Should I store very large amount of data as .mat files or .csv. Which is more: (1) efficient when it comes to reading the data (2) more compressed in terms of size
No products are associated with this question.
I think the answer to both (1) and (2) is .mat file. ASCII files (like CSV) require conversion to and from the format in memory (binary), which makes them slow. Moreover, if written at more than 6 significant figures, they are bigger than the usual (double precision) binary format as well. Therefore, you should probably only use CSV if either (a) you need to exchange data with software that can read CSV but cannot read MAT (like Excel) or (b) you want to be able to peruse the data yourself in a text editor or CSV editor.

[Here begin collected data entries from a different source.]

Simulation summary

DFT (r2SCAN) run on PbSn (I-4m2) finished: E_form = 0.12 eV atom⁻¹
rSCAN run on W2MoTa (Pmmm) (remark: doubtful: it includes the strain energy of another functional's geometry) finished: E_form = -0.11 eV atom⁻¹
SevenNet-l3i5 (machine-learned potential) run on gallium antimonide, nanosheet finished: E_form = 0.05 eV atom⁻¹
SevenNet-0 (machine-learned potential) run on TiHfPb2O6 (P4mm) finished: E_form = -2.48 eV atom⁻¹
DFT-PBEsol run on SnSiO4 (P-3m1) (remark: doubtful: it includes the strain energy of another functional's geometry) finished: E_form = -1.85 eV atom⁻¹
DFT-PBE run on Zn3CdS3Se (Cm) finished: E_form = -0.74 eV atom⁻¹
r2SCAN+D3(BJ) run on ZnSn2MgO4 (P4/nmm) finished: E_form = -1.64 eV atom⁻¹
DFT (r2SCAN) run on Co2CaO4 (Fd-3m) finished: E_form = -1.84 eV atom⁻¹
DFT-PBE run on AlGa2B3P6 (P3m1) (remark: doubtful: it includes the strain energy of another functional's geometry) finished: E_form = 0.10 eV atom⁻¹
DFT (r2SCAN) run on AlIn2PSb2 (I-4m2) (remark: doubtful: it includes the strain energy of another functional's geometry) finished: E_form = -0.26 eV atom⁻¹
PBE+U run on Li2Ti3VO8 (P63mc) finished: E_form = -3.09 eV atom⁻¹
DFT-PBEsol run on GaBO2Te (Cc) finished: E_form = -1.20 eV atom⁻¹
DFT-PBEsol run on Ti2SnHfO8 (P2) (remark: doubtful: it includes the strain energy of another functional's geometry) finished: E_form = -2.89 eV atom⁻¹
DFT (LDA) run on Pb3SiC2 (P3m1) finished: E_form = 0.83 eV atom⁻¹
PW91 run on InCuAg (Imma) finished: E_form = 0.07 eV atom⁻¹
SevenNet-l3i5 (machine-learned potential) run on Li4SnSiP4 (Amm2) (remark: doubtful: it relaxed to a cell whose proportions differ from the given one's by over 8%) finished: E_form = -0.18 eV atom⁻¹
DFT-PBE run on Cu2CaBaSe4 (P4/mmm) finished: E_form = -0.95 eV atom⁻¹
PBEsol+D3 run on γ-silicon nitride (Fd-3m) (remark: doubtful: it includes the strain energy of another functional's geometry) finished: E_form = -1.44 eV atom⁻¹; vs experiment: formation enthalpy = -776 kJ/mol (powder, oxide melt drop solution calorimetry)
PET-OMat-S (machine-learned potential) run on Ni2Co2GeSi3 (Pm) finished: E_form = -0.44 eV atom⁻¹
PBE+U run on FeVNiO4 (Cc) finished: E_form = -1.84 eV atom⁻¹
DFT-PBEsol run on TiSi3O8 (R3m) finished: E_form = -2.90 eV atom⁻¹
PET-OMat-S (machine-learned potential) run on GaCuSTe (Pm) finished: E_form = -0.19 eV atom⁻¹
DFT-PBE run on AlB5P6 (Cm) finished: E_form = -0.29 eV atom⁻¹
DFT-PBE run on CoTmP (Pnma) finished: E_form = -1.05 eV atom⁻¹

DFT results

SbAl₇P₂As₆ (#6) by r²SCAN → formation enthalpy -0.48 eV/atom
SOI₂ (#11) by r2SCAN+D3(BJ) → formation enthalpy -0.49 eV/atom
ScInPbCl₆ (#149) by PBEsol → formation enthalpy -1.53 eV/atom
Pt₂CuAl (#123) by LDA → formation enthalpy -0.73 eV/atom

First-principles data

ωB97X-D3(BJ) run on homogeneous gas-phase silylation step CrO2Cl2 + Si2H6 → CrO2(SiH3)Cl + SiH3Cl (remark: a species has a lower, rearranged form) finished: Cr-Si distance (new bond in the first product) = 2.39 Å, Cr-Si Mayer bond order (new bond in the first product) = 0.80, Hirshfeld charge on the Cr in the first product = 0.60 e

Crystal; System; Method; ⟨d(Al–O)⟩ over 3 O neighbors of the defect Al [Å]
alpha-quartz SiO2; substitutional Al impurity at the Si site neighboring a substitutional As impurity at the Si site (Al_Si–As_Si), C1-symmetric defect with net charge 0; HSE06 at r2SCAN's lattice; 1.713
Calculated properties

| Formula | Symmetry | Case | Functional | Result | expt. |
|---|---|---|---|---|---|
| wurtzite ZnTe | - | - | Stillinger-Weber (force field) | compression modulus 51 GPa | ZnTe (zincblende, F-43m): bulk modulus 52.8 GPa (low-temperature limit) |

Aside, if speed is your absolute goal, consider using
save myvariable myfile -v6
because both the save() and load() commands are much quicker if compression is disabled like this (compression was not available in Version 6 of Matlab). Vice versa, if small file size is your goal, use the usual save/load commands.
Depending on the data, you might get some additional savings by first casting to a smaller data type. For instance, if you are storing data as double precision but are confident that single precision will be enough... try this:
a = randn(1000, 1); save a1 a a = single(a); save a2 a
and check the filesizes. Note that the filesize has got smaller in a2 because you've thrown away information which you judged yourself to be irrelevant.
My suggestion after years of being angry at reading in a binary file with the wrong dimensions: use .mat files.
I am going to use the .mat files both in Matlab and R. R does have packages to load the .mat files. So, is .mat preferred or .csv preferred for speed and size of execution.
I am talking about let's say 500GB of data.